Immediately, you go into this trance, so it's quite a fascinating experience that unfortunately a lot of people just won't get! All this effort and expense was legitimate because it served God's purpose.
The book's very luxury was itself a means to make God's purpose a reality.
So we've got a product which is being produced by a local community, using resources from that local community, particularly in the colours as well as the actual vellum.
Being produced as an act of devotion by one individual.
An extraordinary event.
And, I mean, the letters and images themselves are doing a similar job, amalgamating worlds together.

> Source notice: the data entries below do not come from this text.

Calculated properties

DFT-HSE06 predicts that the (010) surface plane of SrWO₄ (strontium tungstate) (P2/c, no. 13) (5.8 Å thick film) has an ionization potential (IP) of 8.08 eV.
DFT-r2SCAN predicts that Si8Ge5Sn3 (P1) has a density of states N(E) averaged over approximately EF ± 0.4 eV of 0.081 states/eV per atom.
DFT-PBEsol gives TiS2 (I41/amd) an a of 6.811 angstrom and a c-axis lattice parameter of 9.602 angstrom.
DFT-HSE06 gives Sn substituting for In in InGa₃ (P4mm, no. 99) (sublattice concentration 1/8) (remark: doubtful) a density of states N(E) averaged over approximately EF ± 0.4 eV of 0.337 states/eV per atom.
r2SCAN+rVV10 gives a neutral Ce vacancy (17-fold site) in Ce5Fe2B6 (R-3m) (52-atom cell) (remark: doubtful: this method may have relaxed the cell to another structure than the given one) a density of states N(E) averaged over approximately EF ± 0.4 eV of 1.026 states/eV per atom.
HISS gives GdS2 (P21/c) a largest local magnetic moment (spin contribution) of 7.014 Bohr magnetons.
DFT-HSE06 predicts that Cd substituting for Pt in fluorite-type PtSn₂ (Fm3̄m, no. 225) (sublattice concentration 1/8) (remark: doubtful) has a substitution energy of 2.73 eV.
DFT-PBEsol gives Sc₃RhCu₂ (P3̄m1, no. 164) a formation enthalpy of -0.51 eV per atom.
DFT-r2SCAN predicts that scheelite-type yttrium orthovanadate(101) (4.6 Å thick film) has a calculated min. direct gap of 3.977 eV. Experiment gives bulk YVO4 (zircon, I41/amd) a band gap of 3.8 eV (single crystal, optical absorption and reflectance).
mBEEF predicts that the (100) surface of Nb4Au (C2/m) (20.2 Å film) (remark: doubtful: it includes the strain energy of another functional's geometry) has a surface energy of 3.17 J/m².
DFT-r2SCAN gives ZrNbAlC (P6̄m2, no. 187) an a of 3.195 angstrom and a c-axis lattice parameter of 14.30 angstrom.
DFT-PBEsol predicts that Hf₅NiSb₃ (P6₃/mcm, no. 193) has a density of states N(E) averaged over approximately EF ± 0.4 eV of 0.622 states/eV per atom.
PET-OMat-S (machine-learned potential) gives neutral antisite P on the B sublattice in wurtzite boron phosphide (supercell size: 36 atoms, chemical potential limit: B-rich) a ΔEf of 3.32 eV.
DFT-PBEsol gives LaAl2Si2 (Fmmm) a calculated bandgap energy of 0.00 eV.
DFT-HSE06 predicts that AlGa3Te10 (Cm) (remark: doubtful: it includes the strain energy of another functional's geometry) has a mixing energy relative to Ga₂Te₅ and Al₂Te₅ in the Cmc21 structure of 0.412 meV atom⁻¹.
DFT (LDA) predicts that Si substituting for Al (site 1 of 2) in Ga₂AlAs₃ (R3, no. 146) (sublattice concentration 1/8) has a calculated largest eigenvalue gap in the neighborhood of the Fermi level of 0.526 eV and a calculated electronic gap between occupied and empty levels of 0.000 eV.
PBEsol+DMFT gives neutral antisite Ge on the Si sublattice in La₂Fe₂GeSi (P4mm, no. 99) (periodic cell with 24 atoms) a highest long-lived on-site d-electron moment in the paramagnetic (PM) phase of 0.417 Bohr magnetons and a max. d-shell μ_inst of 1.811 Bohr magnetons.
DFT-HSE06 predicts that a neutral missing Mn atom (site 1 of 2) in Mn₃FeNi₁₂ (Cmmm, no. 65) (periodic cell with 32 atoms) has a density of states N(E) averaged over approximately EF ± 0.4 eV of 0.343 states/eV per atom, a DOS spin polarization near EF of -41.48 %, a net spin magnetic moment per cell of 41.6 Bohr magnetons and a largest local magnetic moment (spin contribution) of 3.947 Bohr magnetons.
WC predicts that neutral antisite Ba on the Ca sublattice in Ba₉SrCa₂ (P4/mmm, no. 123) (periodic cell with 24 atoms) has a density of states N(E) averaged over approximately EF ± 0.4 eV of 1.075 states/eV per atom.
DFT-r2SCAN predicts that the (100) surface of LaVO3 (Pnma) (8.2 Å film) (remark: not the ground state) has a surface energy of 1.37 J/m².
Stillinger-Weber (force field) gives HgZnSeTe (P3m1, no. 156) (remark: without LO-TO splitting) a highest-frequency Γ mode without LO–TO splitting of 302 cm⁻¹.
DFT-HSE06 gives Cr substituting for Mo in WMoSSe₃ (P6̄m2, no. 187) (sublattice concentration 1/6) a calculated largest eigenvalue gap in the neighborhood of the Fermi level of 1.059 eV and a calculated electronic gap between occupied and empty levels of 1.059 eV.
DFT-r2SCAN predicts that a neutral O interstitial in Ba4SrB3N6 (Im-3m) (28-atom cell, from the pure elements) has a ΔEf of -5.66 eV.
DFT-PBEsol predicts that Ti substituting for Co in Heusler Co₂MnGa (Fm3̄m, no. 225) (sublattice concentration 1/16) has a substitution energy of 0.35 eV.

If you imagine, you have queued as a pilgrim, dragged your granny 250 miles for that miracle of healing, and you get your moment in front of the Gospels, you won't necessarily understand the words, but you'll see things that, visually, mean things to you.
So for example, I as somebody of Irish ancestry would be drawn immediately by the Celtic La Tene spiral work here, which reminds me of the brooch I inherited from my Irish grandmother.
Whilst you might be drawn by this garnet cloisonne work here, which reminds you of the belt buckle that your Germanic father had when he was a federal auxiliary in the Roman army.
And so, in the lettering forms Because I'm being attracted by the Greek alphas as well! You've got Greek letter forms, you've got Latin capitals of the sort that you would see on monumental Roman inscriptions, things that look stylistically like Irish and Celtic.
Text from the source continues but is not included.